Mordant dyes are those dyes which require a mordant in their application and which upon combination with the mordant deposit insoluble color on the substrate, e.g., dyes with metal chelating groups. Like the name suggests these dyes require a mordant. Mordants are substances of organic or inorganic origin which combine with the coloring matter and are used to fix the same in the production of the color. For the purpose of this class, such materials as oils and sulfonated oils, soaps, fats and higher acids, are not generally considered as mordants, but as coming within the scope of “assistants” in dyeing. The mordant substances include such acids as tannic acid, sumac, gall nuts, bark extracts, oleic and stearic acids, and Turkey red oil; and metallic substances such as various combinations or soluble salts of chromium, aluminum, iron, copper, and tin. The latter, the metallic mordants, are more used than the acid mordants. Mordant improves the fastness of the dye on the fibre such as water, light and perspiration fastness. The choice of mordant is very important as different mordants can change the final colour significantly. Most natural dyes are mordant dyes and there is therefore a large literature base describing dyeing techniques.

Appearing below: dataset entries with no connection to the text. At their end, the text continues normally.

Calculated properties

| crystal | space group | case | functional | remark | result | lab value |
|---|---|---|---|---|---|---|
| Sn2PdAg5 | Pmm2 | - | PBEsol | - | density of states within about 0.2 eV of the Fermi energy 0.292 states/eV per atom | - |
| Ni2PdPtGe4 | Pm | +3% shear, axes [100] and [010] | SevenNet-0 (machine-learned potential) | - | strain energy per atom 1.833 meV atom⁻¹; τ 1.297 GPa | - |
| NaCl-type scandium bismuthide | - | - | LDA | - | V/N 25.3 Å^3/atom | - |
| SnZrBa2O6 | P4/mmm | P4/mmm atomic arrangement with 67% mixed pairs | PBEsol | - | energy difference ΔE with respect to the Fm-3m ordered configuration 8.004 meV atom⁻¹ | - |
| ReSSe | P6_3mc | - | MS2 | - | N(E_F) 0.740 states/eV per atom | - |
| Ca5As3H | P6_3/mcm | ε_biax = +2% in the (0001) plane | PBE | - | m_h* (harmonic average over directions) 0.210 mₑ; strain energy per atom 7.203 meV atom⁻¹; direction-averaged in-plane stress σ_ip (positive for tension) 2.468 GPa | - |
| In2Ga3AlN6 | Cm | +1.2% biaxial strain in the (100) plane | MACE-MPA-0+D3(BJ) (machine-learned potential) | - | strain energy per atom 3.007 meV atom⁻¹; direction-averaged in-plane stress σ_ip (positive for tension) 3.140 GPa | - |
| Ni2CuZn3 | P4/mmm | -1% biaxial strain in the (110) plane | PBEsol | - | lattice parameter a 2.672 angstrom; cell parameter along the c axis 9.807 angstrom; crystal density 8.947 g/cm^3; mean nearest-neighbor separation 2.471 angstrom; min. Cu–1NN distance 2.538 angstrom; longest Cu bond length in the first coordination shell 2.672 angstrom | - |
| lead(II) bromide | Cmce | - | r2SCAN | doubtful: a label or description may not fit the structure that was computed | computed E_g (direct) 2.980 eV | PbBr2 (Pnma): optical gap 3.93 eV (8 K, two-photon excitation spectroscopy) |
| PdNiSi2 | Pmn21 | +1% biaxial strain in the (010) plane | LDA | - | N(E_F) 0.291 states/eV per atom; strain energy per atom 2.366 meV atom⁻¹; direction-averaged in-plane stress σ_ip (positive for tension) 2.871 GPa | - |
| InGaAlN3 | Imm2 | - | PBE | - | m_h* (harmonic average over directions) 0.372 mₑ | - |
| ordered NaMg0.5Zn0.5As | P-4m2 | ε_biax = -1% in the (001) plane | PBEsol | - | perpendicular strain ε_⊥ along the (001) normal 0.580 % | - |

Ni₃CoY₂Si₄ (P4̄m2) by PBEsol (remark: doubtful: the average over energy may be far from the value at the Fermi level itself, and can even change the other way) => density of states within about 0.4 eV of the Fermi energy 0.540 states/eV per atom
Sc2TiZnN (P2/m), Ga substituting for Zn, 1 in 6 by PBEsol => density of states within about 0.4 eV of the Fermi energy 0.566 states/eV per atom
NbZrHfN₂ (R3m) by PET-OMAD-S (machine-learned potential) => shear modulus (VRH average) 101.3 GPa, VRH Young's modulus 262.3 GPa, elastic stiffness c11 366.6 GPa, elastic stiffness c12 114.8 GPa, elastic stiffness c13 148.6 GPa, elastic stiffness c33 356.7 GPa
Pb₃SrO₄ (Pm3̄m) by WC => bulk modulus B 96 GPa
akimotoite (MgSiO₃), point defect Pb(Si), 1 out of 8 by HSE06 => computed largest energy gap near the Fermi level 5.239 eV, computed E_gap (HOMO-LUMO) 5.239 eV; vs experimental value: undoped MgSiO3 (enstatite, Pbca): band gap = 8.8 eV (300 K, normal-incidence specular reflectance)
AlGaPdLa (R3m) by PET-OMAD-S (machine-learned potential) => formation energy from the elements -0.73 eV per atom
BiGa₄Au₃Sr₂ (C222), point defect Cd(Au) (5-fold site), 1 out of 9 by PBEsol => ΔE_sub 1.03 eV
Y₂Mg₃Si₃N₈ (Pm), point defect Sb(Si) (site 2 of 2), 1 out of 6 by HSE06 => ΔE_sub 5.88 eV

DFT results

With revPBE+D3(BJ), we obtain for ordered Ge1.5Si1.5N4 in R3, rhombohedral ((10-10) plane strained biaxially by -2.4%) (remark: doubtful) an orientationally averaged effective hole mass (harmonic average) of 1.406 m₀. With DFT (PBEsol), we obtain for ordered In0.75Al0.25N in C2/m, monoclinic a calculated direct gap E_g,dir of 1.250 eV.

When Mn₃Si (space group Pmmn) is calculated with GGA-PBEsol (remark: doubtful), the incompressibility is 179 GPa.

We ran r2SCAN+rVV10 on the (10-10) surface of Nb6FeAs2 (space group P-62m) (12.2 Å film) and found that its density of states within about 0.2 eV of the Fermi energy is 0.707 states/eV per atom.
DFT results

r2SCAN meta-GGA run on MgPdSn3 [C2/m] finished: average Bader volume of Mg = 7.6 Å^3, average Bader volume of Pd = 26.1 Å^3, average Bader volume of Sn = 28.3 Å^3
r2SCAN meta-GGA run on Zn2MgSr2Ba5 [P4/mbm] finished: average Bader volume of Ba = 40.9 Å^3, average Bader volume of Sr = 49.9 Å^3, average Bader volume of Mg = 61.8 Å^3, average Bader volume of Zn = 51.6 Å^3
r2SCAN meta-GGA run on Ga3RuY2 [P63/mmc] finished: average Bader volume of Y = 15.8 Å^3, average Bader volume of Ru = 22.6 Å^3, average Bader volume of Ga = 19.0 Å^3
r2SCAN meta-GGA run on PrPO4 (praseodymium orthophosphate) [P21/c] finished: average Bader volume of Pr = 16.4 Å^3, average Bader volume of P = 2.7 Å^3, average Bader volume of O = 14.0 Å^3
r2SCAN meta-GGA run on AgPtLa [Cmcm] finished: average Bader volume of La = 21.0 Å^3, average Bader volume of Pt = 24.8 Å^3, average Bader volume of Ag = 24.5 Å^3
r2SCAN meta-GGA run on Rh2MoB4 [Immm] finished: average Bader volume of Mo = 11.4 Å^3, average Bader volume of Rh = 12.9 Å^3, average Bader volume of B = 6.9 Å^3
r2SCAN meta-GGA run on Pd3B [Imm2] finished: average Bader volume of Pd = 15.3 Å^3, average Bader volume of B = 6.5 Å^3
r2SCAN meta-GGA run on Sn2Pd3RhLa2 [P3m1] finished: average Bader volume of La = 21.5 Å^3, average Bader volume of Rh = 21.8 Å^3, average Bader volume of Pd = 21.5 Å^3, average Bader volume of Sn = 23.1 Å^3
r2SCAN meta-GGA run on Sn2In6Ca [P-3m1] finished: average Bader volume of Ca = 15.6 Å^3, average Bader volume of In = 26.8 Å^3, average Bader volume of Sn = 32.0 Å^3
r2SCAN+rVV10 run on Yb3SbIBr2 [P4/mmm] finished: average Bader volume of Yb = 17.9 Å^3, average Bader volume of Sb = 45.3 Å^3, average Bader volume of I = 46.0 Å^3, average Bader volume of Br = 38.8 Å^3
r2SCAN meta-GGA run on Ru2NiMo [P4/mmm] finished: average Bader volume of Mo = 12.6 Å^3, average Bader volume of Ni = 11.1 Å^3, average Bader volume of Ru = 14.6 Å^3
r2SCAN+U run on PtCuLa4Ba2O10 [Cmmm] finished: average Bader volume of Ba = 23.6 Å^3, average Bader volume of La = 17.3 Å^3, average Bader volume of Cu = 12.1 Å^3, average Bader volume of Pt = 18.8 Å^3, average Bader volume of O = 13.2 Å^3
r2SCAN+U run on CaMnF6 [C2/m] finished: average Bader volume of Ca = 12.1 Å^3, average Bader volume of Mn = 6.1 Å^3, average Bader volume of F = 16.0 Å^3
r2SCAN meta-GGA run on SrNiIr2Ga4 [R-3m] finished: average Bader volume of Sr = 20.0 Å^3, average Bader volume of Ni = 11.4 Å^3, average Bader volume of Ir = 23.6 Å^3, average Bader volume of Ga = 15.3 Å^3
r2SCAN meta-GGA run on CaPd2GaGe [P4/nmm] finished: average Bader volume of Ca = 13.9 Å^3, average Bader volume of Pd = 22.0 Å^3, average Bader volume of Ga = 16.9 Å^3, average Bader volume of Ge = 18.7 Å^3
r2SCAN+rVV10 run on Sn2BiNaBr8 [P2/m] finished: average Bader volume of Na = 9.7 Å^3, average Bader volume of Bi = 22.2 Å^3, average Bader volume of Sn = 23.5 Å^3, average Bader volume of Br = 40.1 Å^3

Computed values

Crystal  System  Theory  Remark  H-Cl distance at the transition state (a bond that the reaction forms) [Å]  O-H distance at the transition state (a bond that the reaction breaks) [Å]  W-Cl distance at the transition state (a bond that the reaction breaks) [Å]  Lower bound on the transition state's imaginary frequency [cm-1]
a-SiO₂ with 4.1 OH/nm²  reaction O-H* + O-WCl4* → (O)2WCl3* + HCl (later ligand exchange; following O-H* + WCl5 → O-WCl4* + HCl; the grafted W is bonded to one O and one OH of the surface), periodic surface cell, 1.45 nm²  r2SCAN+rVV10  one patch of a glass that a learned potential made  1.48  1.32  2.62  216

Computed values

- ZrPtS2Se2 in P2/m: GGA-PBE calculated direct band gap 0.573 eV
- 2H-tungsten telluride: HSE06@PBE calculated direct band gap 1.364 eV
- ordered W$_{0.5}$Mo$_{0.5}$SeTe in #44, +1% uniaxial strain along [001]: PBE+D3(BJ) calculated direct band gap 0.911 eV
- CdH$_2$O$_2$, 2D slab: GGA-PBEsol calculated direct band gap 2.220 eV
- ordered Sn$_{0.25}$Si$_{0.75}$C in #8: GGA-PBE calculated direct band gap 2.328 eV
- 4H-silicon carbide: HSE06@PBE calculated direct band gap 4.413 eV [observed: SiC (cubic, F-43m): smallest direct gap 6.0 eV (300 K)]
- ScAl$_3$O$_6$ in #164, -3% biaxial strain in the (0001) plane: GW (G₀W₀@PBE) calculated direct band gap 7.031 eV
- Cd4SSeTe2 in Pm, at 2 GPa: GGA-PBE calculated direct band gap 0.153 eV
- ordered PbZr$_{0.5}$Hf$_{0.5}$O$_3$ in #8: revPBE calculated direct band gap 3.103 eV
- Ba$_3$Zr$_2$TiO$_9$ in #123: r²SCAN calculated direct band gap 2.438 eV
- BaLa$_2$TiO$_6$ in #155, at 8 GPa: LDA calculated direct band gap 2.101 eV
- AsSbSe$_2$Te, 2D slab: HSE calculated direct band gap 1.286 eV
- ordered Sn$_{0.5}$Si$_{0.5}$O$_2$ in #216: HSE06@PBE calculated direct band gap 4.939 eV
- ordered Ge$_{1.5}$Si$_{1.5}$N$_4$ in #6, +1% uniaxial strain along [001]: HSE06@PBE calculated direct band gap 4.693 eV
- GaBN$_2$ in #115: GW (G₀W₀@PBEsol) calculated direct band gap 4.873 eV
- Ge6SSe2Te3 in C2/m: rSCAN calculated direct band gap 0.175 eV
First-principles data

According to r2SCAN+rVV10, monoclinic TaS3 (P2_1/m, #11) (at 300 K) has a median phonon group velocity (heat-carrying modes, κ_max direction) of 2.0 km/s and a median phonon scattering time for heat-carrying modes in the direction of best heat conduction of 14 ps.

First-principles data

## Al6As5P (R3), constrained to the Ga6PAs5 lattice
WC results
theoretical electronic band gap: 1.73 eV

## CdSeTe2Zn2 (P3m1)
HSE06 results
theoretical electronic band gap: 1.02 eV

## BiF4 (P1)
r2SCAN+D3(BJ) results
hole conductivity effective mass (directional harmonic mean): 1.211 m_e

## CoV7 (I4/mmm)
r²SCAN results
mean density of states in a window of roughly ±0.2 eV centred on E_F: 0.866 states/eV per atom
polycrystalline shear modulus in the Voigt-Reuss-Hill approximation: 61.84 GPa
Young's modulus (Voigt–Reuss–Hill average): 168.7 GPa
elastic stiffness constant C11: 283.2 GPa
elastic stiffness constant C12: 192.5 GPa
elastic stiffness constant C13: 147.2 GPa

## ordered Mg0.5Zn0.5PbTe2 (R3m)
r²SCAN results
electron effective mass m*: 0.67 m_e

## C18H16Cl2N4Pd (P-1)
DD-r2SCANH results
theoretical electronic band gap: 5.74 eV

## ordered W0.5Mo0.5Se1.5Te0.5 (P-3m1)
HSE06 results
theoretical direct band gap: 1.467 eV

## CaCu2S4Zr (I222), under an applied pressure of 3 GPa
r²SCAN results
V/N: 19.5 Å3/atom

Calculated properties

Task: estimate the WC result for C15 TiCo₂.
Answer: N(E) within ~0.4 eV of E_F 1.388 states/eV per atom

Task: estimate the LDA result for Zr₂AlC MAX phase.
Answer: N(E) within ~0.2 eV of E_F 0.346 states/eV per atom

compound & space group & case & functional & result \\
\hline
SnTaNbO6 & Cm & (010) surface, 7.7 Å film & mBEEF & CBM depth below vacuum 3.61 eV \\
Y$_{3}$SeS$_{2}$ & P$\bar{3}$m1 & neutral point defect S$_{\mathrm{i}}$, simulation box of 24 atoms & r²SCAN & DOS near E$_{F}$ (about ±0.4 eV) 0.407 states/eV per atom \\
Ir$_{3}$Ti (0001) surface & P6$_{3}$/mmc & 8.8 Å thick layer & HSE06 & WF 4.76 eV \\
Cs2K2Zn4SbP3 & Cm & - & PET-MAD-S 1.6 (machine-learned potential) & formation energy from the elements -0.54 eV atom⁻¹ \\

Dyes are generally defined along the lines of being coloured, aromatic compounds that can ionise. Although this definition infers that ionic interaction with oppositely charged tissue constituents is the norm, there are exceptions. Some dyes require the presence of a metal to properly develop their colour or staining selectivity. These are termed mordant dyes. The Colour Index uses this as a classification and naming system. Each dye is named according to the pattern: mordant + base colour + number.
These dyes are thereby specifically identified as dyes of the stated colour, and whose primary staining mechanism requires the presence of metal atoms. Note that this is a functional and colour classification. It contains no chemical information neither does it imply that dyes with similar names but unique numbers are in any way related. It should also be noted that the classification refers to the primary mechanism of staining. Other mechanisms may also be possible.
The most commonly used mordant dyes have hydroxyl and carboxyl groups and are negatively charged, i.e. anionic. It is convenient to view these as a specialised subgroup of acid dyes. Some other mordant dyes may possess amino groups, and are cationic overall. Despite this, they must still have hydroxyl or carboxyl groups, since lake formation requires it. Mordant dyes can usually stain by ionic interaction in the same way as other ionisable dyes. The colour is often pale, sometimes so pale that the results have no value.
It is often noted that when a mordant dye forms a lake with a metal, there is a strong colour change. This is because metals have low energy atoms. The incorporation of these low energy atoms into the delocalised electron system of the dye causes a bathochromic shift in the absorption. It is this delocalised electron system which is fundamentally responsible for colour in dyes. Since different metal atoms have differing energy levels, the colour of the lakes may also differ.
The most commonly used mordant dye is undoubtedly hematein (natural black 1), whose status as a natural product supercedes its mode of dyeing, apparently. Others are eriochrome cyanine R (mordant blue 3) and celestine blue B (mordant blue 14), both used as substitutes for alum hematoxylin but with a ferric salt as the mordant. Alizarin red S (mordant red 3) is valuable for the demonstration of calcium, particularly in embryo skeletons.